7.4 REGULATORY AUTHORITY ACCESS TO RECORDS.
(a) By Omrix. Omrix shall provide Ethicon and Regulatory Agencies
access to all documents relating to its performance under this Agreement to the
extent required by Applicable Legal Requirements or for Ethicon to comply with
Applicable Legal Requirements. Omrix shall allow access during normal business
hours to all such documents and to its facilities where manufacturing under this
Agreement occurs, without prior advance notice, for purposes of Regulatory
Agency inspections or other requests for access by a Regulatory Agency in
accordance with Applicable Legal Requirements. Omrix shall provide access to all
such documents in any Affiliate's possession and to any facilities of Affiliates
where services relating to this Agreement are performed.
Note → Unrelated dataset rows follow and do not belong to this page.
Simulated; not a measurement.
{"formula": "Cs2Tl3OsO6", "space_group": "C2/m", "property": "plasma frequency and Fermi velocity", "method": {"name": "r²SCAN", "program": "The DFT code and BoltzTraP2 26.3.1", "known_error": "In our tests on 28 metals, its plasma frequencies missed the measured ones by 13% in the median and were mostly too high, most of all in the magnets Fe and FeSn, at 1.7 and 2.6 times the measured."}, "notes": ["BoltzTraP2 interpolated the bands from 5140 irreducible k-points. The sums over the Fermi surface are at 300 K, without spin–orbit coupling. The plasma frequency is Drude's, unscreened. All electrons are taken to have one mean free path λ, which isn't calculated. Correlations that make electrons heavier are left out.", "These are the figures of the magnetic order that is given, and can change much with that order.", "The remaining notes are on the crystal's structure and ground state.", "Without a U, r²SCAN can turn an insulating oxide or halide with moments into a metal.", "The magnetic orders were compared without spin–orbit coupling, which is strong on Os, and can change which is lowest.", "r²SCAN can give a metal moments that are too large, or that the real one lacks, and can choose the wrong order."], "caution": "The crystal's structure or ground state is in some doubt; see the notes after the results.", "structure": {"cell": {"a": 6.751, "b": 12.767, "c": 6.058, "beta": 109.65}, "sites": [["Cs", "4g", 0, 0.1778, 0], ["Tl", "2c", 0, 0, 0.5], ["Tl", "4h", 0, 0.3626, 0.5], ["Os", "2b", 0, 0.5, 0], ["O", "4i", 0.3399, 0, 0.221], ["O", "8j", 0.1764, 0.3968, 0.185]], "relaxed_in": "r²SCAN", "starting_structure": "a calculated one from the Alexandria database"}, "values": {"plasma_frequency_eV": 0.98, "rms_fermi_velocity_1e5_m_per_s": 1.82, "resistivity_times_mean_free_path_1e-16_ohm_m2": 103, "lowest_plasma_frequency_eV": 0.49, "highest_plasma_frequency_eV": 1.53, "resistivity_times_mean_free_path_along_best_axis_1e-16_ohm_m2": 46.9, "resistivity_times_mean_free_path_along_worst_axis_1e-16_ohm_m2": 274, "spin_polarisation_of_current_percent": 100}, "ground_state": {"method": "r²SCAN", "program": "dft", "energy_above_hull_meV_per_atom": 44, "magnetic_order": "ferromagnetic", "kind_of_order_is_decided_in_this_method": false}, "notes_on_the_results": {"notes": ["The plasma frequency is 1.53 eV along c, 0.55 along b and 0.49 normal to the bc plane, with a root mean square of 0.98.", "The resistivity times λ is 46.9 × 10⁻¹⁶ Ω m² at 2° from c, 233 along b and 274 at 2° from the normal to the bc plane, with a harmonic mean of 103.", "The mean plasma frequency is 0.98 eV for the majority spin and 0.00 eV for the minority spin, which add in squares. In these sums the two spins have 0.23 and 0.00 states per eV and atom. With one relaxation time, the current's spin polarisation is 100%, in favour of the majority spin.", "The remaining notes are on the crystal's structure and ground state.", "The magnetic order is undecided, since the lowest states are too close to rank with confidence.", "The ground state's Fermi level lies about 0.4 eV above a gap of about 0.6 eV, with 1 electron between them for every 12 atoms."]}, "run_times": {"this_property": ["r²SCAN single point with band energies, 14 runs (12 atoms, 8×8×8 k-mesh, spin-polarised): from 39 s (bands at 246 k-points) to 90 s (bands at 1,028 k-points) on 16 vCPUs (Intel Xeon), summing to 15 min.", "BoltzTraP2, band interpolation and Boltzmann transport, 4 runs (12 atoms, 5 bands): from 3 s (104 irreducible k-points) to 14 s (1,846 irreducible k-points) on 4 vCPUs (AMD EPYC), summing to 25 s.", "BoltzTraP2, band interpolation and Boltzmann transport (12 atoms, 5 bands, 5,140 irreducible k-points): 56 s on 32 vCPUs (AMD EPYC).", "Together these used 4.6 vCPU-hours."]}}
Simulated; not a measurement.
{"formula": "NaV2O5", "space_group": "Pmn2_1", "property": "band gap", "method": {"name": "HSE06, without phonons or spin–orbit coupling", "program": "dft", "known_error": "In our tests on seven magnetic oxides of Ti or V, HSE06's gap was 0.9 to 2.2 eV wider than the measured one."}, "notes": ["Whether the gap is direct is judged in the zone of the magnetic cell, which is twice as large as the crystal's primitive cell and folds its bands.", "HSE06 can hold up moments and open a false gap in a compound that is really a metal, as many with one d electron or a mixed valence are.", "The remaining notes are on the crystal's structure and ground state.", "r²SCAN+U can choose the wrong magnetic order, or give one to a crystal that really has none.", "A U can give moments to a compound with one d electron that really has none, as it does the metal SrVO₃, and VO₂, whose ions really pair."], "values": {"band_gap_eV": 2.11, "gap_type": "indirect", "least_direct_gap_eV": 2.21, "sizes_of_the_largest_moments_within_atomic_spheres_μB": {"V": 0.64}}, "measured": ["Measured on NaV2O5 (Pmmn): optical gap 0.9 eV (single crystal, 300 K, ellipsometry)."], "structure": {"cell": {"a": 3.592, "b": 4.828, "c": 11.264}, "sites": [["Na", "2a", 0, 0.1389, 0], ["V", "2a", 0, 0.388, 0.3529], ["V", "2a", 0, 0.3943, 0.6556], ["O", "2a", 0, 0.0567, 0.372], ["O", "2a", 0, 0.0639, 0.6392], ["O", "2a", 0, 0.4834, 0.8268], ["O", "2a", 0, 0.4901, 0.1825], ["O", "2a", 0, 0.5211, 0.5087]], "relaxed_in": "r²SCAN+U (U = 1 eV on V)", "starting_structure": "a calculated one from the Materials Project"}, "ground_state": {"method": "r²SCAN+U", "program": "dft", "energy_above_hull_meV_per_atom": 0, "band_gap_eV": 1.04, "magnetic_order": "antiferromagnetic"}, "run_times": {"this_property": ["HSE06 single point with band energies (32 atoms, 18 k-points, bands at 6 k-points, spin-polarised): 2.6 min on 16 vCPUs (AMD EPYC)."]}}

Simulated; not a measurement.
{"formula": "NdVO4", "space_group": "I4_1/amd", "property": "the optical frequencies, with the atoms that move in each", "method": {"name": "lattice dynamics at Γ, starting from the crystal as relaxed in vdW-DF3-opt2", "program": "VASP 6.6.1", "run_in": "vdW-DF3-opt2", "as_run": ["VASP calculated the vibrations at Γ from displacements in vdW-DF3-opt2, for the relaxed crystal."], "in_general": "The harmonic frequencies at the zone centre of the primitive cell are calculated in the ground state's own method and magnetic order, for a metal or an insulator. They leave out the longitudinal shift, anharmonicity and the rest of the zone, so they can't show that a crystal is stable. Against 15 or more crystals' measurements, r²SCAN's and HSE06's highest frequency was typically 2 or 3% off, more if soft. Our DFT code gives the force constants, or VASP the forces on displaced atoms, from which our own scripts take them. The scripts impose the crystal's symmetry and the acoustic sum rule, and find the modes.", "caveats": ["Our PAW files hold the 4f electrons of Nd in the core, as those of a trivalent ion, so its 4f moments and levels are left out unless a method treats that shell by name."]}, "notes": ["VASP calculated the vibrations at Γ from displacements in vdW-DF3-opt2, for the relaxed crystal."], "structure": {"origin_choice": 2, "cell": {"a": 7.354, "c": 6.436}, "sites": [["Nd", "4a", 0, 0.75, 0.125], ["V", "4b", 0, 0.25, 0.375], ["O", "16h", 0, 0.0698, 0.2053]], "relaxed_in": "vdW-DF3-opt2", "starting_structure": "a measured one from the Crystallography Open Database"}, "values": {"lowest_optical_vibration_at_Γ_in_cm⁻¹": 72, "highest_vibration_at_Γ_without_the_longitudinal_shift_in_cm⁻¹": 877}, "notes_on_the_results": {"notes": ["Optical vibrations at Γ in cm⁻¹, each with the element that has the largest share of its kinetic energy: 72 (100% O), 114 (×2, 53% Nd), 127 (86% Nd), 153 (100% O), 154 (×2, 57% O), 167 (×2, 40% O), 225 (45% O), 244 (50% O), 244 (×2, 62% O), 257 (100% O), 265 (×2, 90% O), 296 (×2, 77% O), 324 (100% O), 368 (×2, 89% O), 378 (100% O), 440 (68% O), 443 (100% O), 465 (77% O), 774 (×2, 68% O), 800 (62% O), 806 (67% O), 812 (×2, 69% O), 865 (100% O), 877 (100% O). In a polar crystal these are the transverse frequencies.", "Each element's frequency in cm⁻¹, if one of its atoms moved in every primitive cell, all in step, with the other atoms held, as a root mean square over sites and directions: Nd 146, V 502 and O 483. The root mean square of all the frequencies at Γ, with the three acoustic ones as zero, is 448 cm⁻¹."]}, "run_times": {"this_calculation": ["VASP, vdW-DF3-opt2 forces in one displaced cell for Γ phonons, 8 runs (12 atoms, 5×5×5 k-mesh): 2.5 to 5.8 min each on 16 vCPUs, summing to 30 min."]}}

(b) By Ethicon. Ethicon shall provide Omrix and Regulatory Agencies
access to all documents relating to the manufacture of the Ethicon Components
relating to this Agreement to the extent required by Applicable Legal
Requirements or for Omrix to comply with Applicable Legal Requirements. Ethicon
shall allow access during normal business hours to all such documents in
Ethicon's possession and to its facilities where services relating to this
Agreement are performed, without prior advance notice, for purposes of
Regulatory Agency inspections or other requests for access by a Regulatory
Agency in connection with Products and in accordance with Applicable Legal
Requirements. Ethicon shall provide access to all such documents in any
Affiliate's possession and to any facilities of Affiliates where services
relating to this Agreement are performed.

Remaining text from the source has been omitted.